I looked at a somewhat simplified test case:

import TensorFlow

var x = Tensor<Float>(1.0)
x += x
print("interlude")
x += x
let _ = x.array

Confirmed that while host is running the tensor program in a separate thread, it does print("interlude") right away. Some options I can think of are:

  1. Introduce a special form of print/debug which compiler understands, and will schedule it properly w.r.t. tensor statements. One example is to recommend that user use a TF op for printing (https://github.com/tensorflow/tensorflow/blob/9054c9b2ac303cbd1538166d0821f389cbc75894/tensorflow/core/ops/logging_ops.cc#L30). We can also teach compiler to special case on the swift print() function, though that seems brittle.

  2. Introduce a special compilation mode (or use the debug mode), where compiler turns each tensor statement into a TF graph. This leads to TF eager style execution, and provides "per-statement debugging" support as in lldb (https://groups.google.com/a/tensorflow.org/d/msg/swift/ZAtPx-R4Dc4/23FLmTXQAwAJ).

BTW, the deabstraction pass produces some SIL that's surprising and redundant to me. e.g.
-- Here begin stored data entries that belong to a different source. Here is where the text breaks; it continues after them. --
Neural-network predictions

formula	symmetry	functional	shear modulus [GPa]
Y8Zr7NiTe9	I-4	ML-r²SCAN+rVV10	43.9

Surrogate-model predictions (not calculations)

We ran ML-hybrid DFT (HSE06) on As2Cu3F4H8O12P4 (P21/c) and found that its estimated bandgap energy is 3.96 eV. When Li2S3 (Fdd2) is calculated with ML-hybrid DFT (HSE06), the estimated bandgap energy is 2.39 eV. We ran ML-hybrid DFT (HSE06) on Li3C2I (Cm) and found that its estimated bandgap energy is 4.40 eV. We ran ML-hybrid DFT (HSE06) on Mn2O6PtTl (Fmmm) and found that its estimated bandgap energy is 0.20 eV. We ran ML-hybrid DFT (HSE06) on Lu3NiAlS7 (P63) and found that its estimated bandgap energy is 2.79 eV. When Ge2S6Si (P42/m) is calculated with ML-hybrid DFT (HSE06), the estimated bandgap energy is 3.05 eV. When As2Ba6O23Ta5 (P21/c) is calculated with ML-hybrid DFT (HSE06), the estimated bandgap energy is 2.40 eV. We ran ML-G0W0 with spin-orbit coupling on Ag2BeGeMg2SSe5 (Cm) and found that its estimated bandgap energy is 2.07 eV. When Ba3Bi2S7 (C2/m) is calculated with ML-hybrid DFT (HSE06), the estimated bandgap energy is 2.29 eV. When CdCuIS (R3m) is calculated with ML-hybrid DFT (HSE06), the estimated bandgap energy is 1.57 eV. We ran ML-hybrid DFT (HSE06) on BiO6PtSr (P312) and found that its estimated bandgap energy is 0.10 eV. We ran ML-hybrid DFT (HSE06) on Cl6PaPb (C2/m) and found that its estimated bandgap energy is 3.13 eV.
Hᵢ in YOF [P2₁/c] (at the chemical potential limit most favorable to the defect) was studied in ML-r2SCAN with HSE06 band edges (remark: further charges may be stable), where its formation energy with Fermi level at valence band top (charge -1) equals 5.85 eV.
Within ML-r2SCAN with HSE06 band edges, Pb_Se in Pb₃SeTi₂O₉ [Cm] (at the chemical potential limit most favorable to the defect) (remark: further charges may be stable) is found to have a formation energy with Fermi level at valence band top (charge -1) of 3.67 eV.
F on Te's site in BaCaTe4 [P4/nbm] (in the growth that favours it most) was studied in ML-r2SCAN+rVV10 with HSE06 band edges (remark: further charges may be stable), where its formation energy with Fermi level at valence band top (charge -1) equals 1.61 eV.
Hᵢ in CdBe₂Pt₂O₇ [Pmn2₁] (at the chemical potential limit most favorable to the defect) was studied in ML-r2SCAN with HSE06 band edges (remark: further charges may be stable), where its formation energy with Fermi level at valence band top (charge -1) equals 4.08 eV.
Within ML-r2SCAN with HSE06 band edges, Ti_Ca in Ca₂Al₂Ti₂O₉ [Pbcn] (at the chemical potential limit most favorable to the defect) (remark: further charges may be stable) is found to have a formation energy with Fermi level at valence band top (charge -1) of 6.37 eV.
Vac_Si in K₆FeSi₈ [P-1] (at the chemical potential limit most favorable to the defect) was studied in ML-r2SCAN with HSE06 band edges (remark: further charges may be stable), where its formation energy with Fermi level at valence band top (charge -1) equals 2.58 eV.
Within ML-r2SCAN with HSE06 band edges, Vac_P in K₂TiP₂ [Ibam] (at the chemical potential limit most favorable to the defect) (remark: further charges may be stable) is found to have a formation energy with Fermi level at valence band top (charge -1) of 2.97 eV.
Sb on S's site in Ag2HfS3 [Cmce] (in the growth that favours it most) was studied in ML-r2SCAN+rVV10 with HSE06 band edges (remark: further charges may be stable), where its formation energy with Fermi level at valence band top (charge -1) equals 3.12 eV.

Here's the end of bb0:

  %30 = init_existential_metatype %29 : $@thick UInt8.Type, $@thick Any.Type // user: %32
  %31 = init_existential_metatype %29 : $@thick UInt8.Type, $@thick Any.Type // user: %32
  %32 = builtin "is_same_metatype"(%30 : $@thick Any.Type, %31 : $@thick Any.Type) : $Builtin.Int1 // user: %33
  cond_br %32, bb1, bb2                           // id: %33

This may be because the code is at top-level. Full SIL code as input to TFPartition pass is below.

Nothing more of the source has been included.